REQUIRED WORK:
Pull every line that includes the word "oriented" out of the data below and copy it.

[DATA FOR THIS TASK — start]

[optB88-vdW] LaPO4 (space group P21/c): volume = 12.9 Å³/atom; vs lab value: volume = 12.74 Å³/atom (diffraction)
[vdW-DF2] SrB₄O₇ (space group Pmn2₁): formation energy per atom = -2.79 eV/atom; vs lab value: formation enthalpy = -3332.6 kJ/mol, or -2.8783 eV/atom (orthorhombic, 298 K)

According to r²SCAN, O at an interstitial site (O_i) in CsAu3 (R-3m) has a binding energy for single-O insertion of 1.13 eV, an effective volume of one added oxygen atom of 14.5 Å3 and a net cell magnetic moment change ΔM for one added O atom of 0.00 μ_B.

Calculated properties

- NaPdPCl6 [P-1]: G0W0 with the Bethe-Salpeter equation (from r2SCAN) computed optical gap E_opt from G_0W_0 plus the Bethe-Salpeter equation 2.18 eV, lowest zero-momentum exciton energy EX (G0W0/BSE) 2.20 eV, S1 exciton binding energy on the G₀W₀ band structure 2.00 eV
- monoclinic ZnC4O4 (zinc squarate) [C2/m, #12]: G0W0 with the Bethe-Salpeter equation (from r2SCAN) (remark: estimated for the indirect exciton, with the direct one at 2.79 eV) computed optical gap E_opt from G_0W_0 plus the Bethe-Salpeter equation 2.17 eV
- trigonal CsNbO2F2 [P31m, #157]: G0W0 with the Bethe-Salpeter equation (from r2SCAN) (remark: estimated for the indirect exciton, with the direct one at 4.30 eV) computed optical gap E_opt from G_0W_0 plus the Bethe-Salpeter equation 3.64 eV
- rhombohedral WO3 (tungsten trioxide) [R3, #146]: G0W0 with the Bethe-Salpeter equation (from r2SCAN) computed optical gap E_opt from G_0W_0 plus the Bethe-Salpeter equation 3.25 eV, lowest zero-momentum exciton energy EX (G0W0/BSE) 3.25 eV, computed excitonic binding energy entering the optical bandgap 0.38 eV [measured: WO3 (P21/c): band gap 2.7 eV]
First-principles data

oxygen vacancy near the a-Al2O3/a-SiO2 interface, 1.4 Å into the amorphous SiO2 from interface 2, at a site bonded to 1 Al + 1 Si, Fermi level at the VBM of amorphous Al2O3, against O2 molecules
functional: HISS
remark: one site in one model; not converged with the cell's size; not checked against measurements
formation energy (charge +1): 2.77 eV
formation energy (charge 0): 5.78 eV

SiH2Cl/IrSi(011), Si-terminated, axes b < a < c
functional: optB88-vdW//rev-vdW-DF2
remark: the same calculation in rev-vdW-DF2 missed its lab check
formation energy (against SiH4(g), HCl(g) and H2(g)): -2.32 eV

Cu(111) with adsorbed SiH2CH3
functional: rev-vdW-DF2
remark: this method missed its lab check
formation energy (against CH4(g), SiH4(g) and H2(g)): -0.35 eV

Zr(CH3NCH2)(N(CH3)2)3 adsorbed on Si-terminated ZrSi2(021) (axes c < a < b)
functional: rev-vdW-DF2
remark: this method missed its lab check
formation energy (against Zr(s), CH4(g), NH3(g) and H2(g)): 3.35 eV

Simulation summary

## orthorhombic KLaSn₂O₆ in Amm2, under biaxial strain of +2% in the (010) plane, other dimensions fixed
GGA-PBEsol results
conduction-band effective mass: 0.15 m0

Compound & Space group & System & Theory & Remark & Result \\
\hline
bismuth gallium telluride BiGaTe & Cm, monoclinic & antimony incorporated on the tellurium sublattice (Sb_{Te}), site 2a at 0.25 0 0.68 & r2SCAN+rVV10 with HSE06 band edges & - & (-/0) acceptor level above the valence band 0.19 eV; (-/0) acceptor level below the conduction band 1.31 eV \\
BiSiSe3 & R-3, rhombohedral & silicon vacancy defect (Vac_{Si}), in the growth that favours it most & r2SCAN+rVV10 with HSE06 band edges & further charges may be stable & E_form at the VBM (q = -2) 1.83 eV; E_form at the VBM (q = -3) 3.44 eV; E_form at the VBM (q = -4) 5.18 eV \\
SrCrSi4O10 & P4/ncc & Cr and Sr on each other's sites, charge: 0 & r2SCAN+U & ends as another defect, in which an exchanged atom lies far from the site that it was given & antisite pair formation energy (nearby sites) 2.49 eV \\
niobium gallium carbide Nb3GaC & Cmcm, orthorhombic & Cu at infinite dilution & r²SCAN & it replaces Ga & solution energy at the solubility limit 0.20 eV; solute relaxation volume -1.8 Å³ per solute atom \\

Simulation summary

| Compound | Space group | Case | Functional | Work function φ [eV] |
|---|---|---|---|---|
| (11-20) In2Au4MgCa surface | R-3m, #166 | 7.1 Å film | DFT-HSE06 | 3.99 |
| (110) BiAu surface | Fm-3m, #225 | 18.6 Å film | r2SCAN+SOC | 4.46 |
| (10-10) SnIn5 surface | R32, #155 | 9.9 Å film | DFT-PBEsol | 3.99 |
| (100) CuRhScSi2 surface | I-4m2, #119 | 3.8 Å film | DFT-PBEsol | 4.45 |
| (100) Al5Ti2 surface | C2/m, #12 | 5.7 Å film | DFT (LDA) | 3.43 |
| (100) CuCoTi6 surface | I4/mmm, #139 | 8.4 Å film | DFT-PBEsol | 4.02 |
| Au8Pd2Y | - | slab cut parallel to the (100) plane, about 7 Å thick (on the ordered crystal's own axes), with Ag for the outermost Au | MVS | 4.36 |
| Ti3Se2 | I4/mmm, #139 | 2D form, 1 layer | r2SCAN+D3(BJ) | 4.27 |
| Sr3Al2Ge2 | Immm | (010) surface, 7.2 Å film | DFT-PBEsol | 3.31 |
| (101) Mo4Ta3 surface | I4/mmm, #139 | 9.5 Å film | DFT-r2SCAN | 3.67 |
| Ga2Mg | - | slab cut parallel to the (0001) plane, about 10 Å thick, with Sn for the outermost Ga | TASK | 4.42 |
| AgCu2Al | P4mm | (110) surface, 4.3 Å film | DFT-HSE06 | 4.51 |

DFT results

Task: estimate the r²SCAN result for the Cu_Mo defect in AlB2-type MoB2 (25% Cu-doped).
Answer: density of states within about 0.4 eV of the Fermi level 0.410 states/eV per atom

Q: What does r²SCAN give for Be substituting for Al (site 1 of 3) in Ga5Al3As7Sb [Pm] (1 in 6)?
A: The calculated widest gap near the Fermi level is 0.911 eV and the calculated gap between filled and empty levels is 0.000 eV.

Task: estimate the PBEsol+DMFT result for a (001)-oriented film of SnGaMn (thickness ≈ 12 Å, In substituted for the outermost Sn).
Answer: calculated band gap 0.0 eV

Task: estimate the r2SCAN-L result for the neutral V_Ba defect in orthorhombic BaSi [#62] (cell size N_atoms = 32).
Answer: density of states within about 0.4 eV of the Fermi level 0.425 states/eV per atom

Task: estimate the HSE result for monoclinic NbLi2O3 (010) [#12] (4.4 Å thick film).
Answer: electron affinity 1.9 eV

Q: What does TASK give for the (010) surface of Pb4AsI5 [C2/m] (8.9 Å film)?
A: The ionization potential is 5.3 eV.

Task: estimate the HSE result for monoclinic Cd2Pb3S5 [#12].
Answer: calculated band gap 1.6 eV

Q: What does MACE-MPA-0+D3(BJ) (machine-learned potential) give for orthorhombic ZnSrOTe [#36]?
A: The energy of formation is -1.7 eV per atom.

Task: estimate the r²SCAN result for a neutral Ni-on-Co antisite (next to 7 Co and 5 Ni) in Co4Ni3 [P63/m] (28-atom cell).
Answer: density of states within about 0.4 eV of the Fermi level 0.904 states/eV per atom, spin polarisation near the Fermi level -69.00 %, net spin moment of the cell 36.77 μB and largest spin moment on one atom 1.953 μB

Task: estimate the r2SCAN+D3(BJ)-ATM result for a neutral Y vacancy in YScIn2N4 [I4/mmm] (32-atom cell).
Answer: net spin moment of the cell 3 μB and largest spin moment on one atom 0.410 μB

Task: estimate the GGA-PBEsol result for cubic SnZnCoRh (110) [#216] (4.3 Å thick film).
Answer: work function 4.6 eV

Q: What does HISS give for a (100)-oriented film of Co3W (~8 Å slab cut parallel to {0001} of the hexagonal parent structure, with Cu occupying the outermost Co sites)?
A: The calculated band gap is 0.0 eV.

Q: What does MACE-MPA-0 (machine-learned potential) give for monoclinic EuCaPBr [#10]?
A: The transverse speed of sound in a polycrystal is 2.309 km/s and the elastic Debye temperature is 248.8 K.

Q: What does HSE give for the W_Ta defect in orthorhombic Co5RuTa2 [#65] (site fraction 1/8)?
A: The substitution energy is 1.0 eV.

Task: estimate the GGA-PBEsol result for delafossite CuYO2 (10-10) [#166] (5.1 Å thick film).
Answer: mean distance to the nearest neighbour 1.926 Å, distance between the film's outermost nuclei 5.979 Å and shortest distance between two atoms 1.789 Å

Task: estimate the PET-OMat-S+D3(BJ) (machine-learned potential) result for orthorhombic Hg3SSe2 [#36].
Answer: lowest optical phonon at the zone centre (negative if imaginary) 18.45 cm⁻¹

[DATA FOR THIS TASK — finish]

SOLUTION FOR THIS EXERCISE:
Task: estimate the PBEsol+DMFT result for a (001)-oriented film of SnGaMn (thickness ≈ 12 Å, In substituted for the outermost Sn).
Q: What does HISS give for a (100)-oriented film of Co3W (~8 Å slab cut parallel to {0001} of the hexagonal parent structure, with Cu occupying the outermost Co sites)?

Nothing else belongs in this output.